How I set up my scientific work environment

How to set up your scientific project on the PC? Here is how I do it – from knowledge management over GitHub to this website.

I love preparing projects – maybe this is the most loved part of every project for me. Thinking about all the crazy stuff you will do in the future, letting thoughts fly around and connecting all kinds of ideas and perspectives together. Beeing creative about practice. But maybe it is all about trying to prevent troubles in the future.

The process described here is always at the beginning, long time before I know what I will do exactly in my research, course or thesis. More specific processes like literature research or how I use iPython for data analysis will follow.

Knowledge management

It always starts with organizing knowledge. Writting every thought together and trying to find a structure for it. Some thoughts start on a paper, some directly in my .org file.

Mostly I seperate them in those sections:

  • ToDo for tasks of course. Later on in big projects there are subsections seperated in sequences like now, next week, after publication etc.
  • Timeline for general planing and scheduling. Some planing and scheduling for very important process-steps (like research) will be saved in the specific section of it. This decision is always a checks and balance between having central overview and having it where you work on something specific.
  • Notes for saving all kinds of thoughts and facts.
  • Documentation for the ongoing documentation of my work, like content for my next blog posts as well as schedules for it.
  • Research for all I need to save research specific. Questions around the hypothesis, data structure, notes on results and so on, but just for a specific problem.
*.org-file for knowledge management

*.org-file for knowledge management

All this is rather flexible and changes from project to project a little bit. But why do I not share my *.org-file on a regular basis? It is sometimes really messy, things for private purpose or with security restrictions are in, or german written notes. Basically, it is very important and always under change and so the effort to keep it always able to be published would be way too many effort for me right now.

GitHub

Second step is to create an own folder and initialize in it as git repository for later uploading onto GitHub. As usual, I start with creating the folder structure at my local harddrive. It is not always the same, but seems like some things reoccure.

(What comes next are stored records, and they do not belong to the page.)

Computed values

Compound	Symmetry	Case	Theory	Remark	Result
amorphous mixed oxide of indium, gallium and zinc in the atomic proportions 3:1:2	-	Zn atom (bonded to 4 O; 3.79 Å from the defect) at an O vacancy holding one H (charge +1; as H on metal; the missing O was bonded to 2 In and 1 Ga; nearest metals In at 2.0 Å, In at 2.4 Å, Ga at 2.4 Å, Ga at 3.2 Å and Zn at 3.5 Å)	DFT-r2SCAN	such values missed their lab check; a learned potential made the glass	⁶⁷Zn NMR quadrupolar coupling parameter C_Q 24.9 MHz; η_Q 0.34
bare α-Al2O3(0001)	-	ligand transfer O* + MoF6 → O-MoF5* + F*, which hands F to a top Al atom (originally bonded to 3 O), 1.37 nm² cell	HSE06-D3(BJ)//r2SCAN+rVV10	not checked against measurements	adsorption energy E_ads prior to reaction, with negative values for exothermic adsorption -2.20 eV
amorphous Si2N2O with 1.7 NH2, 3.4 OH and 3.4 NH per nm²	-	reaction O-H* + SiH3Me → O-SiH2Me* + H2 (SiH3Me = methylsilane), 1.18 nm² cell, gas at 10 Pa	transition-state theory on rev-vdW-DF2//r2SCAN+rVV10	this method missed its lab check on sticking probabilities; its edge-sharing tetrahedra may be unusually reactive; one patch of a glass that a learned potential made; the slab has a lower form	log10(net TOF / s⁻¹) at 150 °C, without competing reactions -10.7; log10(net TOF / s⁻¹) at 250 °C, without competing reactions -8.6; log10(net TOF / s⁻¹) at 350 °C, without competing reactions -7.1; log10(net TOF / s⁻¹) at 450 °C, without competing reactions -6.0
rutile SnO2	P42/mnm	La on Sn's site	DFT-HSE06	-	d_min(La–O), q = +1 2.19 Å; La displacement from the ideal lattice site, charge state +1 0.57 Å; d_min(La–O), q = 0 2.25 Å; La displacement from the ideal lattice site, charge state 0 0.34 Å; d_min(La–O), q = -1 2.27 Å; La displacement from the ideal lattice site, charge state -1 0.25 Å
pair of neutral C and W atoms in vacuum	-	lowest electronic state found, spin-unrestricted	scalar-relativistic r2SCAN	-	net number of unpaired electrons at 1.3 Å 2; net number of unpaired electrons at 1.4 Å 2; net number of unpaired electrons at 1.5 Å 2
the third transition state in the aqueous cleavage of the In-O bond of In(OH)2(H2O)-OGa(OH)2(H2O) (a cluster model of an oxide of In, Ga, Zn or Sn, such as IGZO or ITO) by HF2⁻	-	3 further explicit waters, etchant at 1 mol/L, a path on which the metal first binds the new group; at this point: In-O breaks	ωB97M-V/SMD//B3LYP-D4	-	WBI of the In–O bond to the leaving group 0.04; IAO charge on the central In atom 1.63 e; leaving-oxygen IAO charge -0.88 e
La2IrIn8	P4/mmm, tetragonal	r2SCAN structure	LAK + Boltzmann transport with a constant mean free path	the same calculation in r2SCAN missed its lab check; so anisotropic that a polycrystal's value can lie far from the mean	n_H(295 K) from the magnitude of the mean Hall coefficient 1.44 ×10²² cm⁻³; 295 K Hall mobility per nm of MFP 2.40 cm2/V·s
one Ir atom adsorbed on bare β-Mo2N-type tetragonal W2N(001)	-	including any reaction with the surface	RPBE	the same calculation in r2SCAN+rVV10 missed its lab check; it reacts with the surface, and a lower structure may well be missing; the surface is metastable, as it has a lower form	adatom binding energy E_b, free-atom reference (positive = bound) 6.55 eV
amorphous SiO2 surface at a coverage of 4.1 OH per nm²	-	C atom (in C4H8O; bonded to 2 H and 2 C; C-C 1.52 Å) of reacted butanal (inserted into a surface Si-O bond), coverage 0.69 per nm²	HSE06 ΔSCF on r2SCAN+rVV10 geometries	its lab check passed, but had no case like this; one small patch, and a learned potential made the glass; the surface is metastable, as it has a lower form; other products may be lower	C 1s binding energy (referenced to the vacuum level of the adsorbate-free surface, calibrated to one measured line) 290.22 eV
surface reaction SiH2Cl2* → SiH2Cl* + Cl* on the Si-terminated PtSi(011) surface (axes b < a < c)	-	-	harmonic transition-state theory on r2SCAN+rVV10//rev-vdW-DF2	the same calculation in rev-vdW-DF2 missed its lab check on barriers	log10(k_1/s⁻¹), forward step, T = 200 °C 8.1; log10(k_1/s⁻¹), forward step, T = 300 °C 8.8; log10(k_1/s⁻¹), forward step, T = 400 °C 9.3; log₁₀(k_−1/s⁻¹), reverse step, per site with θ = 1 for each reacting adsorbate, T = 300 °C -4.7; log10 of the probability of reaction per surface impingement from the gas at 300 °C -3.7
rhombohedral BTO	-	gallium dopant on a titanium site	DFT-r2SCAN	-	number of unpaired spins in charge state +1 0.0; number of unpaired spins in charge state 0 1; number of unpaired spins in charge state -1 0.0
Sr and Ge co-doped wurtzite GaN (8.33% and 8.33% of cation sites, respectively)	-	stress-free, one quasi-random Ga40Sr4Ge4N48 cell	r2SCAN+rVV10	-	mean Z*_⊥(Ga), perpendicular to c 2.67 e; mean Born dynamical charge of Ga along [0001] or [001] (c axis) 2.79 e; mean Z*_⊥(Sr), perpendicular to c 2.29 e; mean Born dynamical charge of Sr along [0001] or [001] (c axis) 2.42 e; mean Z*_⊥(Ge), perpendicular to c 3.13 e; mean Born dynamical charge of Ge along [0001] or [001] (c axis) 3.34 e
First-principles data

At the r2SCAN meta-GGA level, Nb3W4Mo (P4/mmm) (-3% uniaxial strain along [110]) shows a strain averaged over the two transverse directions of 1.103 %. At the r2SCAN+D3(BJ) level, HfTaSnTe6 (P3m1) (uniaxial strain ∥ [11-20]: +3%) shows a strain averaged over the two transverse directions of -0.782 %. According to HSE06 hybrid DFT, delafossite AgAlO2 (R-3m) (-1.6% uniaxial strain along [1-100]) has a strain averaged over the two transverse directions of 0.302 %. According to r2SCAN meta-GGA, delafossite PdCoO2 (R-3m) (+2% uniaxial strain along [0001]) has a strain averaged over the two transverse directions of -0.538 %. According to DFT (PBEsol), wurtzite MgSe (P63mc) (-1.5% uniaxial strain along [1-100]) has a strain averaged over the two transverse directions of 0.551 %. At the r2SCAN meta-GGA level, Ag2CuAlSe4 (I-4) (uniaxial strain ∥ [001]: +2.4%) shows a strain averaged over the two transverse directions of -1.017 %. According to HSE06 hybrid DFT, Hg2Mg3SSe4 (R3m) (+1.6% uniaxial strain along [0001]) has a strain averaged over the two transverse directions of -0.433 %. According to r2SCAN meta-GGA, hexagonal Ni3Sn (uniaxial strain ∥ [11-20]: +2%) has a strain averaged over the two transverse directions of -0.592 %. At the HSE06 hybrid DFT level, InSiO3 (P-31m) (uniaxial strain ∥ [1-100]: -2%) shows a strain averaged over the two transverse directions of 0.614 %. According to DFT (PBEsol), MnFe6Co (P4/mmm) (uniaxial strain ∥ [001]: +0.75%) has a strain averaged over the two transverse directions of -0.270 %. According to r2SCAN meta-GGA, CdMoN2 (P63mc) (uniaxial strain ∥ [0001]: -0.5%) has a strain averaged over the two transverse directions of 0.072 %. At the r2SCAN meta-GGA level, BaMgAg2Al (I-4m2) (uniaxial strain ∥ [110]: +0.5%) shows a strain averaged over the two transverse directions of -0.198 %. At the DFT (PBEsol) level, CrFe5Al4 (P4/mmm) (uniaxial strain ∥ [001]: +0.75%) shows a strain averaged over the two transverse directions of -0.240 %. According to r2SCAN meta-GGA, TiZnAl (P63/mmc) (uniaxial strain ∥ [1-100]: -1%) has a strain averaged over the two transverse directions of 0.238 %. At the r2SCAN meta-GGA level, ZrNbSi2Bi2 (P4mm) (uniaxial strain ∥ [001]: -1.2%) shows a strain averaged over the two transverse directions of 0.338 %. At the r2SCAN+D3(BJ) level, NbMo2S3Se3 (P3m1) (uniaxial strain ∥ [1-100]: +1%) shows a strain averaged over the two transverse directions of -0.233 %. At the HSE06 hybrid DFT level, stannite Cu2ZnGeS4 (I-42m) (uniaxial strain ∥ [001]: +3%) shows a strain averaged over the two transverse directions of -1.206 %. According to r2SCAN meta-GGA, Y3RuSn3Ge2 (P-62m) (+0.75% uniaxial strain along [1-100]) has a strain averaged over the two transverse directions of -0.557 %. At the r2SCAN meta-GGA level, ZrIr2SiGe (I4mm) (uniaxial strain ∥ [001]: -3%) shows a strain averaged over the two transverse directions of 0.915 %. According to r2SCAN meta-GGA, TiTa7 (P4/mmm) (+2% uniaxial strain along [001]) has a strain averaged over the two transverse directions of -0.779 %. According to r2SCAN meta-GGA, TiNb3Co7Cu (R3m) (uniaxial strain ∥ [11-20]: -1.5%) has a strain averaged over the two transverse directions of 0.426 %. At the DFT (PBEsol) level, MnNi6Ga (P4/mmm) (uniaxial strain ∥ [001]: -0.8%) shows a strain averaged over the two transverse directions of 0.314 %. At the HSE06 hybrid DFT level, RbIBr2 (R-3m) (uniaxial strain ∥ [0001]: +2.4%) shows a strain averaged over the two transverse directions of -1.223 %. According to r2SCAN meta-GGA, Ru4Pd4Ni (I4/mmm) (+1% uniaxial strain along [001]) has a strain averaged over the two transverse directions of -0.349 %.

  • applications: Sometimes, applications have their special files, like project files or templates.
  • code: One subfolder for the sourcecode of every used programming language, like python, shell, c and so on.
  • data: Data collected and created for quantitative analysis. Subfolders are raw (for raw data) and different file-types like json, csv, shape, etc (seperation also inside raw folder). For sharing the data later on, the file-size and file-type is crucial. GitHub is working line based, so it can not create incremental updates of binary files and the file-size is limited to 100mb. So for big datasets I recommend other repositories, like Figshare or domain specific ones.
  • docs: In here is all the literature, notes about it and all other related documents before I save it in my Zotero library. Most documents in here will never be published cause of copyright restrictions! I will write an own post about my literature research process with zotero and how my citation and notes archive work.
  • images: Content depends on usage, but mostly figures created through the analysis. A raw folder is inside for figures which will not be published afterwards and an final folder for the published ones. Also pictures for website or other documentation purpose can be saved.
  • reports: Inside are all reports, mostly written in LaTeX. Every report is one subfolder (except there is only one) with a subfolder for images.
local folder structure

local folder structure

After creating the empty folder structure, I initialize a git-repo (git init) and add the README.md (markdown-template). In there I write all basic informations about the thesis, how to participate, license terms and the requirements necessary for it. Soon after this, the folders get filled with papers, some data and project files of software used – always seperated in raw and processed/edited by me. So, when the README.md is written, the LICENSE information is added and the basic structure created, I upload the first set of files onto my GitHub-repository. But beware of copyright issues: Control if you own the rights to share your content. If not gitignore helps you to not add files to your git repo.

Root folder of github repository with rendered README.md

Root folder of my GitHub-repository with rendered README.md

openscienceASAP

The last step is to add all information to an overview page here at openscienceASAP. This is the central point of contact for the scientific project and connects all dots, from blog posts over data and sourcecode to persons and their social media streams. Before adding the overview page (template), a new category as child of the research category will be created at the backend, so every post can be found via the category functionality (Category Bachelor Thesis Stefan Kasberger). Right now, it is still very empty, but it will be updated over time with the actual status.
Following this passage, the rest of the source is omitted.